The advent of blockchain technology will have a significant impact on the way SMSF audits are processed in the future as auditors will be assessing these transactions instead of documents.
“I don’t know if anyone has clients who have bitcoins in their SMSFs, but the technology that underpins bitcoins is blockchain and that’s possibly where we’re going to see – not tomorrow, not next year, but in several years – some changes for the SMSF audit,” SuperAuditors director Shelley Banton told the SMSF Association New South Wales chapter breakfast in Sydney last week.
“The way that blockchain technology works is that it’s basically an electronic ledger of digital events, so you’ve got a series of transactions that are happening electronically and that’s a data record that’s attached to each of those transactions.

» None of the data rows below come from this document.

- beta-PtO2 (Pnnm): HSE06 volume 10.6 Å³ per atom
- Ba₂CdSe₃ (No. 62): r²SCAN volume 31.7 Å³ per atom; vs observed: volume = 30.79 Å³/atom (diffraction)
- LuZrGe (No. 139): r²SCAN volume 21.8 Å³ per atom
- Ti₂Mo₃H₂ (No. 139): r²SCAN volume 11.9 Å³ per atom
- La6PtZn2 (P-62m): PBEsol volume 27.6 Å³ per atom
- Cd₁₂Si₂₃C₂₃ (No. 156): PBEsol volume 12.5 Å³ per atom
- Ba₂SrSi (No. 62): r²SCAN volume 44.1 Å³ per atom
- Pt₂Al₃ (No. 164): rev-vdW-DF2 volume 16.1 Å³ per atom
- Hf₃Al₂ (No. 136): r²SCAN volume 19.6 Å³ per atom
- CsAu3S2 (P-3m1): r2SCAN+rVV10 volume 27.8 Å³ per atom; vs observed: volume = 28.11 Å³/atom (diffraction)
- TaCuGeSi (No. 129): r²SCAN volume 14.5 Å³ per atom
- NaSnAs (No. 186): r2SCAN+rVV10 volume 26.8 Å³ per atom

Calculated properties

According to optB88-vdW, NiSi2 (Fm-3m) has a density of states within about 0.2 eV of the Fermi energy of 0.304 states/eV per atom and a Fermi-surface average of v_F of 7.169 10⁵ m/s. According to DFT (r2SCAN), Cd2HgS3 (I-4m2) (-1% biaxial strain in the (001) plane) has a theoretical direct band gap of 0.867 eV.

“As the ledger grows, those data records or blocks of data, the chain keeps getting bigger and bigger.
“[Blockchain technology can] transfer value, there’s no central authority or third-party intermediary, which is actually verifying this particular transaction, and thirdly, it creates its own sense of trust so each party in the transaction has to trust the previous party in order to accept that transaction and grow the blockchain.”
Banton revealed banks were heavily investing in blockchain technology to determine how they could employ those transactions more easily, seamlessly and efficiently, as well as to reduce transaction costs and cut processing time.
“So it could well be that the impact of blockchain technology on SMSF audit in terms of our clients buying and selling investments, we might not necessarily be looking at documents in years to come, we’ll be sitting here auditing blockchain transactions as they come through,” she said.
“You’re not getting to real-time audit, but it’s a different sort of technology that requires a different sort of audit altogether.”
She said for auditors, blockchain was an exciting and innovative possibility.
“It may be something that we have to think about sooner rather than later,” she said.
“We shouldn’t be closing our minds to it because I think the possibilities in terms of how it could transform our capital markets will be quite amazing.”